Lemon Cheesecake image

Creamy and rich, this Lemon Cheesecake has a cookie crust and is topped with a tart lemon curd. If you are a lemon lover, this will be your favorite cheesecake recipe!

Provided by Deborah Harroun

Categories     Dessert

Time 9h30m

Number Of Ingredients 17

5 ounces animal crackers
3 tablespoons sugar
4 tablespoons unsalted butter, melted and kept warm
1 1/4 cups (8 3/4 oz.) sugar
1 tablespoon grated zest and 1/4 cup juice from 1-2 lemons
1 1/2 pounds (3-8-oz. packages) cream cheese, cut into 1 inch chunks, at room temperature
4 large eggs, at room temperature
2 teaspoons vanilla extract
1/4 teaspoon salt
1/2 cup heavy cream
1/3 cup juice (from about 2 lemons)
2 large eggs plus 1 large egg yolk
1/2 cup (3 1/2 oz.) sugar
2 tablespoons cold butter, cut into 1/2-inch cubes
1 tablespoon heavy cream
1/4 teaspoon vanilla extract
pinch of salt

Steps:

  • Place the oven rack in the lower half of the oven and preheat to 325°F.
  • Place the animal crackers in a food processor and pulse until they are fine crumbs.
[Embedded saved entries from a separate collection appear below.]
First-principles data

When Ge5Si2C in P3m1 (-0.5% equibiaxial strain in (0001)) is calculated with LDA, the electronic DOS in a window of about ±0.2 eV centered on the Fermi energy is 0.087 states/eV per atom, the E_strained − E_unstrained is 0.688 meV/atom and the mean biaxial stress (tension positive) is -1.029 GPa.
| formula | space group | system | method | surface energy [J/m2] |
|---|---|---|---|---|
| CsAlTe2 | C2/c | (001) surface, 11.9 Å film | PET-MAD-S 1.6 (machine-learned potential) | 0.32 |
| AuAg4 | R-3m | (10-11) surface, 7.4 Å film | r²SCAN | 1.04 |
| ScPdAuAg(100) | I-4m2 | film thickness 4.0 Å | PBEsol | 1.51 |
| BaMgAuAg | R3m | (11-20) surface, 7.1 Å film | PET-MAD-S 1.6 (machine-learned potential) | 0.69 |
First-principles data

Y2PtSi (No. 38), (010) surface, 9.9 Å film
functional: r²SCAN+SOC
surface energy: 1.48 J/m²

Add in the sugar and pulse again. Add the butter in a steady stream and continue to pulse until the mixture starts to come together, about 10 1-second pulses.
  • Transfer the crumb mixture to a 9-inch springform pan and press evenly into the bottom. Bake until it is golden brown, about 13-15 minutes. Remove from the oven and allow to cool. Once cool, wrap the pan with 2 18-inch pieces of foil. Set in a roasting pan and set aside.
  • To make the filling, place 1/4 cup of the sugar and the lemon zest in a food processor and process until the sugar turns yellow and fragrant. Add in the remaining sugar and pulse a few times to combine.
  • In the bowl of a stand mixer, beat the cream cheese for about 5 seconds. With the mixer on low, add in the lemon sugar in a steady stream, then switch to medium and beat until creamy and smooth, about 3 minutes. Scrape down the sides of the bowl. Reduce the speed to medium-low and add the eggs, 2 at a time, scraping down the bowl in between additions. Add in the lemon juice, vanilla and salt and mix to combine. Add in the cream and beat to combine, another 5 seconds. Scrape the bowl again to make sure everything has been incorporated and pour into the springform pan.
  • Place the pan in the oven and carefully add enough water to the roasting pan to make it halfway up the sides of the springform pan. Bake until the center is slightly jiggly and the sides start to puff and the surface is no longer shiny, about 55 to 60 minutes. Turn off the oven and prop the oven door open with a towel or wooden spoon. Allow the cake to cool in the oven for 1 hour.
  • Remove from the roasting pan, remove the foil, and transfer to a wire rack. Run a small paring knife around the edges of the cake and let it sit at room temperature for 2 hours.
  • While the cheesecake is baking, make the lemon curd. Heat the lemon juice in a small pan over medium heat until it is hot, but not boiling. In a small bowl, whisk the eggs. Gradually whisk in the sugar. Whisking constantly, slowly pour the hot lemon juice into the egg mixture, then pour the mixture back into the pan. Continue to cook over medium heat, stirring constantly, until the mixture reaches 170°F, or until it is thick enough to coat the back of a spoon. Remove the pan from the heat and whisk in the butter until it is melted. Stir in the cream, vanilla and salt. (If you have lumps in the curd, pour through a fine mesh strainer to strain any lumps.) Pour the curd into a small nonreactive bowl. Cover the surface of the curd directly with plastic wrap and refrigerate until needed.
  • When the cheesecake is cool, top it with the lemon curd while still in the springform pan. Cover tightly with plastic wrap and refrigerate for at least 5 hours, but 24 hours is better.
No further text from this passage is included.